TASK TO CARRY OUT: Going by the research notes on the local custom mission loader, explain in one to three sentences why adding a "retrospective: bool" flag on PromptStep has drawbacks.

Phase 0 Research: Local Custom Mission Loader

This document records the planning-phase research and decisions that ground plan.md. Each entry follows the ADR-style format from the charter's adr-drafting-workflow tactic: Decision · Rationale · Alternatives.


R-001 · Retrospective marker spelling

Decision. A custom mission MUST declare a final PromptStep whose id == "retrospective". The validator checks one rule: the last entry in steps[] (after dependency-aware sort) has id == "retrospective". No execution semantics this tranche.

Rationale. Reuses the existing required id: str field on PromptStep (already validated to be non-empty, unique by virtue of how steps are referenced). No schema migration. Trivial to validate and trivial for authors to learn. The retrospective-execution tranche (#506–#511) can later attach behavior to this same identifier without breaking any v1 mission YAML.

Alternatives considered.

  • Add retrospective: bool flag on PromptStep. Requires schema migration; the bool is bistate and any value other than true becomes a silent failure mode.
  • Add a kind: Literal["composed", "decision_required", "retrospective"] field. Cleaner long-term, but introduces a discriminator that the engine planner does not yet read. Premature.
  • Re-use audit_steps[]. audit_steps is for end-of-mission audits, not the retrospective itself; semantics would conflict.

Verifying test. tests/unit/mission_loader/test_retrospective_marker.py::test_missing_marker_rejected_with_stable_code.


R-002 · Shadow-of-built-in policy (resolves FR-011)

Decision. Reject any custom mission whose mission.key matches a reserved built-in key with stable error code MISSION_KEY_RESERVED. Reserved set is frozenset({"software-dev", "research", "documentation", "plan"}). Non-built-in shadowing (e.g., a project_override over a project_legacy entry) emits a warning with code MISSION_KEY_SHADOWED and uses the higher-precedence layer per the existing precedence chain.

EXTRACTED RECORDS:
Relaxed structures: YSi2TaO8

One point defect at a time was put into YSi2TaO8: O vacancy (site 1 of 2); Si vacancy (site 1 of 2); Si vacancy (site 2 of 2). The perfect cell has 36 atoms. Its lattice was held, and the atoms relaxed.

A neutral O vacancy (site 1 of 2) in YSi2TaO8 (I-4m2), 36-atom cell, relaxed in r2SCAN (VASP):
35
Lattice="0 4.7168 4.7168 0 4.7168 -4.7168 -8.9237 0 4.7168" pbc="T T T"
O -2.477 6.134 -1.451
O -3.384 3.302 -1.415
O -4.822 5.553 -0.801
Si -0.087 4.566 -0.151
Ta -0.001 0.005 0.005
Si -5.957 4.731 0.015
Ta -2.994 4.751 0.035
O -4.822 3.915 0.836
O -7.092 5.546 0.829
O -1.134 5.477 0.76
O -1.838 8.624 0.833
O -0.486 1.441 1.441
O -8.438 3.276 1.444
O -2.477 3.266 1.417
O -3.436 6.192 1.476
O -5.448 8.02 1.475
Si -7.431 2.354 2.353
Y -4.46 2.354 2.354
Si -1.485 2.358 2.358
Y -7.434 7.087 2.37
Si -4.44 7.112 2.396
Y -1.446 7.088 2.371
O -8.438 1.444 3.276
O -6.427 3.265 3.265
O -0.499 3.283 3.283
O -5.448 6.191 3.304
O -4.099 3.893 3.893
O -7.802 5.501 3.877
O -1.838 5.55 3.907
O -7.088 8.627 3.91
Ta -5.991 4.714 4.714
Si -2.981 4.72 4.72
O -7.802 3.877 5.501
O -4.109 5.538 5.538
O -6.444 6.151 6.151

A neutral Si vacancy (site 1 of 2) in YSi2TaO8 (I-4m2), 36-atom cell, spin-polarized, relaxed in r2SCAN (VASP):
{"group": "I-4", "cell": {"a": 6.671, "c": 17.847}, "sites": [["O", "8g", 0.0081, 0.3043, 0.5249], ["O", "8g", 0.0085, 0.3073, 0.8626], ["O", "8g", 0.0116, 0.1768, 0.062], ["O", "8g", 0.0187, 0.1728, 0.3943], ["O", "8g", 0.0279, 0.2837, 0.1956], ["O", "8g", 0.042, 0.1718, 0.7322], ["Si", "2a", 0, 0, 0], ["Si", "4e", 0, 0, 0.3306], ["Si", "4f", 0, 0.5, 0.5804], ["Ta", "2b", 0, 0, 0.5], ["Ta", "4e", 0, 0, 0.1631], ["Y", "2d", 0, 0.5, 0.75], ["Y", "4f", 0, 0.5, 0.0912]]}

A neutral Si vacancy (site 1 of 2) in YSi2TaO8 (I-4m2), 36-atom cell, spin-polarized, relaxed in PBEsol (VASP):
{"group": "I-4", "cell": {"a": 6.665, "c": 17.831}, "sites": [["O", "8g", 0.0073, 0.3037, 0.5242], ["O", "8g", 0.0073, 0.3073, 0.862], ["O", "8g", 0.0108, 0.1785, 0.0622], ["O", "8g", 0.0146, 0.2809, 0.1956], ["O", "8g", 0.0175, 0.1732, 0.3954], ["O", "8g", 0.0359, 0.1739, 0.7317], ["Si", "2a", 0, 0, 0], ["Si", "4e", 0, 0, 0.3315], ["Si", "4f", 0, 0.5, 0.5801], ["Ta", "2b", 0, 0, 0.5], ["Ta", "4e", 0, 0, 0.1631], ["Y", "2d", 0, 0.5, 0.75], ["Y", "4f", 0, 0.5, 0.0933]]}

A neutral Si vacancy (site 2 of 2) in YSi2TaO8 (I-4m2), 36-atom cell, relaxed in r2SCAN (VASP):
{"group": "C2", "cell": {"a": 9.434, "b": 9.434, "c": 10.094, "beta": 117.86}, "sites": [["O", "4c", 0.0129, 0.677, 0.2137], ["O", "4c", 0.0147, 0.246, 0.7032], ["O", "4c", 0.0154, 0.8823, 0.6359], ["O", "4c", 0.0284, 0.9897, 0.8769], ["O", "4c", 0.1262, 0.7734, 0.6396], ["O", "4c", 0.1264, 0.488, 0.4451], ["O", "4c", 0.1449, 0.4233, 0.9534], ["O", "4c", 0.1545, 0.1793, 0.1102], ["O", "4c", 0.1813, 0.1795, 0.554], ["O", "4c", 0.1816, 0.7485, 0.0475], ["O", "4c", 0.1883, 0.4206, 0.6998], ["O", "4c", 0.2035, 0.4863, 0.2144], ["Si", "2a", 0, 0.0826, 0], ["Si", "4c", 0.1657, 0.5821, 0.328], ["Si", "4c", 0.1669, 0.3338, 0.8282], ["Ta", "2b", 0, 0.3329, 0.5], ["Ta", "4c", 0.1682, 0.8338, 0.8456], ["Y", "2a", 0, 0.5805, 0], ["Y", "4c", 0.1862, 0.1008, 0.3387]]}

A neutral Si vacancy (site 2 of 2) in YSi2TaO8 (I-4m2), 36-atom cell, relaxed in PBEsol (VASP):
{"group": "C2", "cell": {"a": 9.425, "b": 9.425, "c": 10.084, "beta": 117.86}, "sites": [["O", "4c", 0.0119, 0.6767, 0.2125], ["O", "4c", 0.014, 0.2457, 0.7024], ["O", "4c", 0.0165, 0.8802, 0.6354], ["O", "4c", 0.026, 0.9893, 0.8739], ["O", "4c", 0.1266, 0.4881, 0.4462], ["O", "4c", 0.1267, 0.7724, 0.6396], ["O", "4c", 0.1466, 0.4242, 0.9546], ["O", "4c", 0.1556, 0.1793, 0.1096], ["O", "4c", 0.1796, 0.7487, 0.0468], ["O", "4c", 0.1808, 0.1798, 0.553], ["O", "4c", 0.1883, 0.4212, 0.6984], ["O", "4c", 0.2033, 0.4855, 0.2133], ["Si", "2a", 0, 0.0816, 0], ["Si", "4c", 0.1659, 0.5819, 0.3279], ["Si", "4c", 0.1674, 0.334, 0.828], ["Ta", "2b", 0, 0.333, 0.5], ["Ta", "4c", 0.1678, 0.8335, 0.8463], ["Y", "2a", 0, 0.5798, 0], ["Y", "4c", 0.1901, 0.1047, 0.3389]]}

RESPONSE TO THIS TASK: It requires a schema migration. In addition, the bool is bistate, and any value other than true becomes a silent failure mode.